Start at the first line of the listing below. Write out each line exactly, stopping after the one that contains "59 GPa | - |".

BEGIN Supplied entries

| Formula | Space group | Method | Result | measured |
|---|---|---|---|---|
| Ti₅Re₃OsPd | P4mm, No. 99 | r²SCAN | bulk modulus 225 GPa | - |
| silicon monoselenide | Cmcm, No. 63 | vdW-DF-cx | formation energy -0.25 eV per atom | - |
| MnCo₅Pt₄ | P2₁/m, No. 11 | r²SCAN | formation energy -0.20 eV per atom | - |
| Y₄GaTe₃ | P4₁22, No. 91 | r²SCAN | bulk modulus 59 GPa | - |
| ZrPd₂(1 1 0) surface | I4/mmm, No. 139 | r²SCAN | work function 4.07 eV | - |
| Cs₄PdTe₂Br₂(1 3 0) surface | Cmmm, No. 65 | r²SCAN+rVV10 | surface energy 0.30 J/m² | - |
| Y₄MnS₇ | Cm, No. 8 | r²SCAN+rVV10 | density 4.03 g/cm³; energy above competing phases 23 meV/atom; cohesive energy 5.71 eV/atom | Y4MnS7 (monoclinic, Y5S7 type, C2/m): density = 3.89 g/cm³ (directly measured density) |
| Cs₂Sc₉Te₁₂ | P3̄1m, No. 162 | r²SCAN+rVV10 | density 5.04 g/cm³; energy above competing phases 13 meV/atom; cohesive energy 4.46 eV/atom; states at Fermi level 0.24 per eV per atom | - |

compound & space group & method & bulk modulus K [GPa] \\
\hline
Ba6Zr4O13 & P4/mmm & r²SCAN & 105 \\
Sr$_{2}$Bi$_{2}$O$_{7}$ & #74 & r²SCAN & 117 \\
AlVO4 & R-3 & r²SCAN & 49 \\
tetragonal Cs4RbLi4Te4 & I4/mmm & r2SCAN+rVV10 & 12 \\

| Compound | Space group | System | Theory | Remark | Result |
|---|---|---|---|---|---|
| Sn3ZnO4 | Pmm2 | sheet, 2 layers | MACE-MPA-0+D3(BJ) (machine-learned potential) | - | cleaving energy 0.48 J/m² |
| triclinic Hf2S7SeSn2 | P1 | - | PBEsol | - | average nearest-neighbor distance around Se (CN = 3) 2.648 Å |
| orthorhombic Al4Cu (001) | Immm | t_film = 14.0 Å | revPBE | - | electronic DOS in a window of about ±0.2 eV centered on the Fermi energy 0.424 states/eV per atom |
| AlBAs2 | R3m | - | HSE06 | - | calculated Eg (direct) 1.469 eV |
| In5P4As | I-4m2 | (100) surface, 8.5 Å film | MACE-MPA-0+D3(BJ) (machine-learned potential) | - | surface energy per unit area 0.74 J/m² |
| orthorhombic AsGaNiPd (100) | Pmn2_1 | t_film = 7.0 Å | r2SCAN+rVV10 | - | electronic DOS in a window of about ±0.2 eV centered on the Fermi energy 0.481 states/eV per atom |
| tetragonal Al2GaInN4 | I-4 | - | LDA | - | V/N 11.5 Å3/atom |
| monoclinic MoS3Se3W2 | Cm | atomically thin sheet, 2 monolayers | PBE+D3(BJ) | - | calculated band gap 1.19 eV |
| monoclinic Cd6S3SeTe2 | Cm | - | Stillinger-Weber (force field) | - | G_VRH 29.65 GPa; E_VRH 74.80 GPa; highest Γ-point phonon frequency of the simulation cell 362.4 cm^-1; Cd6S5Se–Cd6Te5Se mixing energy (Cm endmembers as reference) 23.12 meV per atom |
| monoclinic B4N3P | Cm | O incorporated on the N sublattice (site 2 of 3), 1 in every 15 substituted | GFN1-xTB (tight binding) | - | electronic DOS in a window of about ±0.4 eV centered on the Fermi energy 0.179 states/eV per atom |
| hexagonal NbS2Te2W | P-6m2 | - | optB88-vdW | - | electronic DOS in a window of about ±0.4 eV centered on the Fermi energy 0.510 states/eV per atom |
| MgZnSnGeO6 | R3 | Cd substituting for Zn, 1 in 4 | AM05 | doubtful: it includes the strain energy of another functional's geometry | substitution energy 0.86 eV |
| tetragonal Al2CoCu | P4/mmm | - | LDA | - | V/N 11.7 Å3/atom |
| monoclinic Al2Cu2Pt (001) | C2/m | t_film = 17.8 Å | PBEsol | - | electronic DOS in a window of about ±0.2 eV centered on the Fermi energy 0.306 states/eV per atom |
| tetragonal FePdV2 (110) | P4/mmm | t_film = 7.6 Å | PBE | doubtful | mean nearest-neighbour distance 2.444 Å; geometric slab thickness excluding atomic radii 5.840 Å; separation of the closest pair of atoms 2.320 Å |
| orthorhombic IrO4Ti (100) | Cmmm | t_film = 9.5 Å | LDA | - | calculated band gap 0.00 eV |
At the HSE06 level, EuMn2P2 (P-3m1, No. 164) shows a net magnetization of 3.39 Bohr magnetons per atom.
First-principles data

compound  system  theory  remark  Zn 2p chemical shift in binding energy, referenced to the average of all Zn sites in the defect-free film [eV]
amorphous In-Ga-Zn-O (In:Ga:Zn = 4:2:3)  Zn atom (with a share of the trapped electrons; neighbours O at 1.98, 2.04 and 2.06 Å; nearest metal In at 2.61 Å; 3.67 Å from the defect) at an O vacancy holding one H (charge -1; as H on metal; the missing O was bonded to 3 In and 1 Zn; nearest metals In at 2.2 Å, In at 2.2 Å, Zn at 2.3 Å, In at 2.3 Å and Ga at 3.2 Å)  HSE06 ΔSCF on r²SCAN geometries  not checked against measurements; a learned potential made the glass; it may ionize in a larger cell; metals trap two of the electrons, and in HSE06 such forms are almost never as stable as charge +1; without the cell's charged background, about 0.2 eV higher per unit of positive charge  -0.27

First-principles data

[CHGNet 0.3.0 (machine-learned potential)] Ni2PF (space group R-3m): atomic volume = 11.0 Å³/atom
[SevenNet-l3i5 (machine-learned potential)] Mg5ZnO6 (space group C2/m), -1.5% biaxial strain parallel to (010): atomic volume = 9.5 Å³/atom
[PET-MAD-S 1.6 (machine-learned potential)] In2Ga3AlAs6 (space group Cm): atomic volume = 24.7 Å³/atom
[GGA-PBEsol] PbSi3Ge4 (space group P3m1), -1.5% biaxial strain parallel to (0001): atomic volume = 22.9 Å³/atom
[GGA-PBEsol] NiAs-type BiPt (space group P63/mmc): atomic volume = 23.0 Å³/atom; vs measured: volume = 22.13 Å³/atom (diffraction)
[GGA-PBE] wurtzite GaP (space group P63mc), -0.5% uniaxial strain along [11-20]: atomic volume = 21.0 Å³/atom; vs measured: unstrained GaP (F-43m): volume = 20.24 Å³/atom (diffraction)
[GGA-PBE] Li2MgPb (space group Fm-3m): atomic volume = 19.9 Å³/atom; vs measured: volume = 19.49 Å³/atom (diffraction)
[rev-vdW-DF2] SnSi2C3 (space group Imm2): atomic volume = 14.3 Å³/atom
[GGA-PBEsol] ZrS2 (space group P42/nmc): atomic volume = 20.0 Å³/atom
[GGA-PBE] GaAl2Sb2As (space group Imm2): atomic volume = 27.8 Å³/atom
[PET-OMat-S (machine-learned potential)] ordered W0.5Mo0.5Co3 (space group P-6m2): atomic volume = 11.5 Å³/atom
[CHGNet 0.3.0 (machine-learned potential)] Li8VO6 (space group R-3), +2.25% biaxial strain in the (0001) plane: atomic volume = 8.7 Å³/atom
First-principles data

CuTlInGa₃ in P4/nmm, no. 129 | linear response in r2SCAN | electron-phonon coupling constant λ 0.88
GeTe₂ in I4̄2d, no. 122 | HSE06 | computed smallest direct band-gap energy E_g,dir 1.59 eV
MgCuAu₂ in Fm3̄m, no. 225 | r2SCAN | flat-surface absorptance averaged over the solar spectrum 17 % | plasmonic quality factor −ε_1/ε_2 at 633 nm 2.21 | reflectance at 633 nm 82 % | visible light transmittance of a film 10 nm thick 37 % | reflectivity difference ΔR between polarisations at λ = 633 nm 0 points | ω_p,mid/ω_p,max (principal values) 1
NaZnP in P6₃/mmc, no. 194 | r2SCAN, of the electrons alone | refractive index 2.810 | refractive index anisotropy (Δn) 0.627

intermetallic Sc14ZrAl (Amm2, #38)
functional: DFT (r2SCAN)
intraband plasma frequency: 1.05 eV
√⟨v_F²⟩: 1.04 ×10⁵ m/s
ρλ: 51.2 ×10⁻¹⁶ Ω m²
min. plasma freq.: 0.96 eV
largest principal plasma frequency: 1.18 eV
product of bulk resistivity and mean free path (ρ_0λ) along the optimal axis: 40.3 ×10⁻¹⁶ Ω m²

barium neptunium titanium oxide (Ba3NpTi2O9) (P-3m1, #164)
functional: DFT (r2SCAN)
splitting between the top valence band and the next same-spin band: 0.00 eV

First-principles data

Crystal	Symmetry	System	Method	Remark	ΔE_f relative to the most stable Pt site (Ni-rich limit set by E_f = 0 for a native defect) [eV]	ΔE_f relative to the most stable Pt site (Si-rich limit set by E_f = 0 for a native defect) [eV]	Defect formation energy relative to the lowest-energy Pt site, with chemical potentials halfway between their extremes [eV]
orthorhombic nickel monosilicide	Pnma	Pt_Si center	DFT (PBEsol)	not checked against measurements	0.17	4.30	2.23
We ran MACE-MPA-0 (machine-learned potential) on Sc4RhPt2Pd (R-3m) and found that its K_0 is 126 GPa.
We ran SevenNet-0 (machine-learned potential) on Pd2HfCd (No. 225) (remark: without LO-TO splitting) and found that its ω_max(Γ) is 128 cm⁻¹.
When Sn3Si2 (R3m) is calculated with r2SCAN+rVV10 (remark: doubtful: it includes the strain energy of another functional's geometry), the formation energy from the elements is 0.14 eV atom⁻¹.
We ran r2SCAN+rVV10 on MgZrIrIn (F-43m) and found that its hole conductivity effective mass (directional harmonic mean) is 0.542 m₀.
When Ga5PtRu4 (No. 123) is calculated with r2SCAN, the K_0 is 219 GPa.
When RuPrNaH6 (No. 216) is calculated with SevenNet-0 (machine-learned potential), the formation energy from the elements is -0.55 eV atom⁻¹.
When Sc4AuAg2In (R-3m) is calculated with BEEF-vdW, the formation energy from the elements is -0.42 eV atom⁻¹.
When GdVO4 (P4/nbm) is calculated with HSE06, the largest atomic spin magnetic moment is 6.844 Bohr magnetons.
We ran MACE-MPA-0 (machine-learned potential) on Cr2V3C2N3 (No. 160) and found that its formation energy from the elements is -0.60 eV atom⁻¹.
When Mn4GaC2As (P-6m2) is calculated with r2SCAN, the lattice parameter a is 2.985 Å, the lattice parameter c is 11.87 Å, the density ρ is 7.041 g cm⁻³, the mean nearest-neighbour (NN) spacing is 2.151 Å, the shortest C–X distance (X in the first shell) is 1.995 Å and the longest C–neighbour distance in the first coordination sphere is 2.023 Å.
We ran PET-OMat-S+D3(BJ) (machine-learned potential) on LiK2Rb3P2 (No. 166) (remark: without LO-TO splitting) and found that its ω_max(Γ) is 526 cm⁻¹.
When Pb2Cd4Se3Te3 (Cm) is calculated with optB88-vdW, the calculated E_gap is 0.75 eV.
We ran HSE06 on Al6Tl4TiHf (No. 121) and found that its DOS near E_F (about ±0.4 eV) is 0.343 states/eV per atom.
When Co3Si (No. 194) (+1.5% axial strain in the [1-100] direction) is calculated with HSE06, the calculated E_gap is 0.00 eV. In experiments on unstrained Co3Si (phase not stated), the band gap is 0 eV (metallic, no gap).
When WMoSi4 (No. 129) is calculated with SevenNet-l3i5 (machine-learned potential), the V/N is 13.6 A^3/atom.
We ran r2SCAN on Bi2SnCaO8 (No. 65) and found that its G_VRH is 65.59 GPa, its aggregate Young's modulus Y (VRH) is 170.8 GPa, its Poisson's ratio (Voigt–Reuss–Hill average) is 0.302, its longitudinal acoustic velocity (polycrystalline average) is 5.690 km/s, its polycrystalline shear wave velocity is 3.031 km/s and its θ_D^el is 421.8 K.
When SnTiMoSe6 (P3m1) (on the lattice of SnZrMoSe6) is calculated with r2SCAN+rVV10 (remark: doubtful), the total magnetic moment per atom is 0.01 μ_B/atom.
We ran PBEsol+SOC on CoPd7Si2 (I4/mmm) and found that its largest atomic spin magnetic moment is 2.111 Bohr magnetons and its magnitude of the largest atomic orbital magnetic moment is 0.152 Bohr magnetons.
When Fe2La2O3S2 (No. 139) (+1.2% axial strain in the [110] direction) is calculated with r2SCAN, the V/N is 16.3 A^3/atom.
We ran rev-vdW-DF2 on Ge2HfCl7F (No. 8) and found that its formation energy from the elements is -1.60 eV atom⁻¹.
When RuI3 (P-31m) is calculated with BEEF-vdW, the DOS near E_F (about ±0.2 eV) is 0.999 states/eV per atom, the spin polarisation of the electronic states near the Fermi level is -70.55 % and the largest atomic spin magnetic moment is 0.661 Bohr magnetons.
When Pb5S2Se2Te (No. 12) is calculated with BLYP, the hole conductivity effective mass (directional harmonic mean) is 0.124 m₀.
We ran PBEsol on Ti2ScNaO6 (No. 146) (remark: doubtful) and found that its m_e* is 1.60 m₀.
When AlHf2 (No. 63) is calculated with r2SCAN, the formation energy from the elements is -0.26 eV atom⁻¹.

END Supplied entries

**Answer space:**
| Formula | Space group | Method | Result | measured |
|---|---|---|---|---|
| Ti₅Re₃OsPd | P4mm, No. 99 | r²SCAN | bulk modulus 225 GPa | - |
| silicon monoselenide | Cmcm, No. 63 | vdW-DF-cx | formation energy -0.25 eV per atom | - |
| MnCo₅Pt₄ | P2₁/m, No. 11 | r²SCAN | formation energy -0.20 eV per atom | - |
| Y₄GaTe₃ | P4₁22, No. 91 | r²SCAN | bulk modulus 59 GPa | - |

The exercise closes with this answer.